Good post as always. Just to build on that, it took GM so long to realize that their worst competitor was… GM!

Just look at how many ( largely identical ) SUV’s they cranked out? The Trailblazer, Yukon, Tahoe, Suburban ( somebody stop me any minute here? )

It goes on and on w/ their other product lines as well.

 
Comment by az_lender
2008-11-13 19:16:21

SDGreg,

I agree, nobody is buying ANY kind of cars right now. And the number of cars already in existence in the US will keep us on the road for years and years.
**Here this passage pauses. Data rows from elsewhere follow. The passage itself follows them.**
Relaxed structures from a DFT study of a recoiling O atom in Al2O3; corundum structure, bonded to 4 Al, 190-atom cell at 0 K, 39° from pointing at a bonded neighbour, on a line that passes 0.2 Å from the O atom 2.9 Å ahead

They can include metastable forms, forms that only their symmetry keeps from distorting, and reference structures, such as a clean host or a free molecule. Many lattices were held, and may come from another functional. Learned potentials proposed many of the starting structures, and made any amorphous part.

A supercell after a recoil (76 Al and 114 O atoms), relaxed in r2SCAN:
190
Lattice="11.8813 -1.3719 -4.3244 -7.1288 -9.6036 -4.3244 -4.7525 10.9755 -4.3244" pbc="T T T"
Al 0.106 0.058 -11.056
Al 0.105 -2.697 -10.552
Al -2.28 1.433 -10.564
Al 2.482 1.449 -10.561
O 3.211 -5.317 -9.722
O 1.037 -4.053 -9.712
O -1.545 -2.789 -9.72
O 3.219 -2.792 -9.72
O -3.933 -1.196 -9.707
O 0.831 -1.205 -9.735
O -6.109 0.064 -9.721
O -1.359 0.053 -9.737
O 3.4 0.062 -9.725
O -3.924 1.328 -9.721
O 0.826 1.321 -9.73
O -1.554 2.913 -9.73
O 3.198 2.914 -9.719
O 0.978 4.168 -9.736
O 3.114 5.41 -9.746
O 5.168 6.661 -9.248
Al 0.105 -5.428 -8.883
Al 4.849 -5.427 -8.883
Al -7.02 -1.311 -8.876
Al -2.278 -1.311 -8.878
Al 2.483 -1.308 -8.888
Al -4.65 2.805 -8.879
Al 0.088 2.795 -8.885
Al 4.847 2.799 -8.886
Al 2.457 6.917 -8.873
Al 4.85 -8.173 -8.411
Al -2.276 -4.057 -8.397
Al 2.48 -4.055 -8.404
Al -9.36 0.094 -8.405
Al -4.649 0.061 -8.395
Al 0.104 0.06 -8.412
Al 4.862 0.059 -8.402
Al -2.28 4.18 -8.402
Al 2.466 4.169 -8.423
Al 4.791 8.302 -8.334
O 3.933 -9.547 -7.569
O 1.75 -8.279 -7.566
O 6.489 -8.276 -7.569
O -0.62 -6.689 -7.565
O 4.131 -6.683 -7.567
O -3.19 -5.428 -7.556
O 1.566 -5.427 -7.562
O -0.624 -4.162 -7.563
O 4.14 -4.171 -7.557
O -7.748 -2.572 -7.556
O -2.999 -2.574 -7.555
O 1.758 -2.572 -7.569
O 6.512 -2.585 -7.552
O -10.286 -1.29 -7.556
O -0.812 -1.308 -7.567
O 3.943 -1.312 -7.561
O 6.505 -0.054 -7.558
O -7.739 -0.043 -7.556
O -3.002 -0.047 -7.563
O 1.754 -0.046 -7.573
O -5.378 1.541 -7.559
O -0.629 1.541 -7.573
O 4.129 1.544 -7.563
O -10.123 1.554 -7.559
O -7.943 2.811 -7.557
O -3.191 2.806 -7.563
O 1.554 2.806 -7.568
O 6.313 2.803 -7.563
O -5.38 4.058 -7.565
O -0.635 4.066 -7.562
O 4.127 4.082 -7.573
O 1.729 5.648 -7.564
O -3.002 5.661 -7.561
O -0.82 6.924 -7.562
O 1.73 8.189 -7.56
O 6.5 8.172 -7.596
O -5.375 -4.16 -7.55
O -5.564 -1.312 -7.55
O 6.561 5.634 -7.501
O 3.864 6.935 -7.467
O 4.11 9.786 -7.547
Al 7.139 -6.739 -6.779
Al -2.269 -6.797 -6.724
Al 2.47 -6.802 -6.72
Al -9.39 -2.683 -6.717
Al -4.639 -2.679 -6.697
Al 0.111 -2.677 -6.729
Al 4.863 -2.68 -6.718
Al -7.022 1.44 -6.715
Al -2.273 1.434 -6.727
Al 2.48 1.437 -6.729
Al 7.233 1.432 -6.725
Al -4.652 5.544 -6.728
Al 0.096 5.546 -6.722
Al 4.861 5.548 -6.711
Al 2.462 9.664 -6.707
Al -7.11 6.823 -6.263
Al -2.263 -9.532 -6.242
Al -4.644 -5.426 -6.239
Al 0.104 -5.424 -6.241
Al 4.827 -5.426 -6.23
Al -7.018 -1.309 -6.235
Al -2.272 -1.306 -6.24
Al 2.487 -1.308 -6.248
Al 7.232 -1.312 -6.236
Al -4.648 2.805 -6.237
Al 0.104 2.812 -6.246
Al 4.858 2.808 -6.244
Al 9.608 2.807 -6.244
Al -2.266 6.923 -6.239
Al 2.467 6.912 -6.215
O -3.887 -9.63 -5.393
O -6.294 -8.05 -5.404
O -1.538 -8.058 -5.402
O -3.732 -6.8 -5.401
O 1.018 -6.797 -5.4
O -6.29 -5.527 -5.391
O -1.549 -5.544 -5.414
O 3.195 -5.534 -5.398
O -3.913 -3.952 -5.387
O 0.839 -3.941 -5.41
O 5.578 -3.949 -5.408
O -6.106 -2.691 -5.388
O -1.352 -2.678 -5.403
O 3.397 -2.682 -5.399
O 8.159 -2.677 -5.393
O -3.91 -1.43 -5.391
O 0.845 -1.416 -5.422
O 5.584 -1.42 -5.399
O 10.33 -1.42 -5.407
O -6.291 0.167 -5.393
O -1.54 0.188 -5.42
O 3.213 0.174 -5.407
O 7.963 0.171 -5.402
O -3.732 1.433 -5.403
O 1.027 1.442 -5.412
O 5.777 1.434 -5.403
O 10.528 1.439 -5.4
O -6.295 2.691 -5.397
O -1.543 2.705 -5.404
O 3.21 2.7 -5.404
O 7.963 2.698 -5.402
O -3.916 4.284 -5.4
O 0.832 4.288 -5.397
O 5.582 4.284 -5.393
O -6.106 5.52 -5.42
O 3.394 5.541 -5.38
O -1.35 5.552 -5.4
O -3.896 6.798 -5.379
O 0.829 6.81 -5.391
O -1.527 8.406 -5.401
O -3.65 9.72 -5.389
Al -4.647 -8.162 -4.559
Al -2.256 -4.06 -4.569
Al 2.473 -4.05 -4.555
Al -4.643 0.046 -4.562
Al 0.118 0.075 -4.585
Al 4.857 0.065 -4.561
Al 9.611 0.064 -4.566
Al -2.27 4.185 -4.56
Al 2.479 4.176 -4.554
Al -4.528 8.317 -4.535
Al -2.275 -6.805 -4.083
Al 0.101 -2.684 -4.091
Al 4.846 -2.675 -4.076
Al 2.49 1.441 -4.084
Al 7.232 1.433 -4.083
Al -2.266 1.45 -4.095
Al -4.644 5.547 -4.073
Al 0.11 5.551 -4.075
Al -4.681 -2.759 -4.019
O -0.816 -4.113 -3.298
O -0.598 -1.129 -3.332
O -3.191 0.08 -3.254
O -3.032 -5.331 -3.246
O -2.986 -2.8 -3.202
O 1.74 -2.783 -3.23
O 4.127 -1.193 -3.24
O 1.58 0.08 -3.243
O 6.315 0.063 -3.238
O -0.623 1.346 -3.244
O 4.135 1.331 -3.244
O -3 2.918 -3.239
O 1.754 2.92 -3.239
O -0.81 4.184 -3.236
O -2.991 5.439 -3.233
Al -2.249 -1.252 -2.469
Al 2.491 -1.295 -2.397
Al 0.106 2.813 -2.404
Al 0.118 0.077 -1.926
O -1.016 -2.388 -1.552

Frequent purchase of new cars was one of those non-necessities foisted on everyone by advertising and by BS “buy America” campaigns.

 
 
 
Comment by packman
2008-11-13 08:45:43

Come on man - if Lee hadn’t gotten that big loan, we never would have gotten the K car. That in itself was worth it.

 
 
Comment by packman
2008-11-13 08:39:59

Here’s my question - why the F are the automakers’ jobs any more important than the telecom workers, the concrete makers, the TV makers, the software writers, the furniture makers, etc. etc.? There are 4 million people unemployed, and we’re going to spend $50 Billion to keep a few tens of thousands employed? That would be on the order of about $1 million spent per head.

Thanks, O.

(Though it’s not like Bushie’s doing the same kind of thing)

Comment by packman
2008-11-13 08:49:02

I mean “it’s not like Bushies not doing the same kind of thing.” Dang double-negatives.

 
Comment by VaBeyatch in Virginia Beach
2008-11-13 09:06:36

A friend has fond memories of pulling in $180K in a year working for a US auto MFG. They closed down the plant. Granted, he worked insane hours, but admits he didn’t have to really do that much. After getting laid off got a degree in finance/economics. Another friend got a job making around $60K with his MBA, and the ex-Ford guy was in shock. He acknowledges that the line workers will never, ever, be able to find the $70K-$80K they were making. But when friends are quick to point out how overpaid the Ford people were, I like to remind them that if US corps shared the true fruit of the employee’s labor with the employees then lots of Americans would earn much better income. Are they really underpaid, or is everyone else just underpaid.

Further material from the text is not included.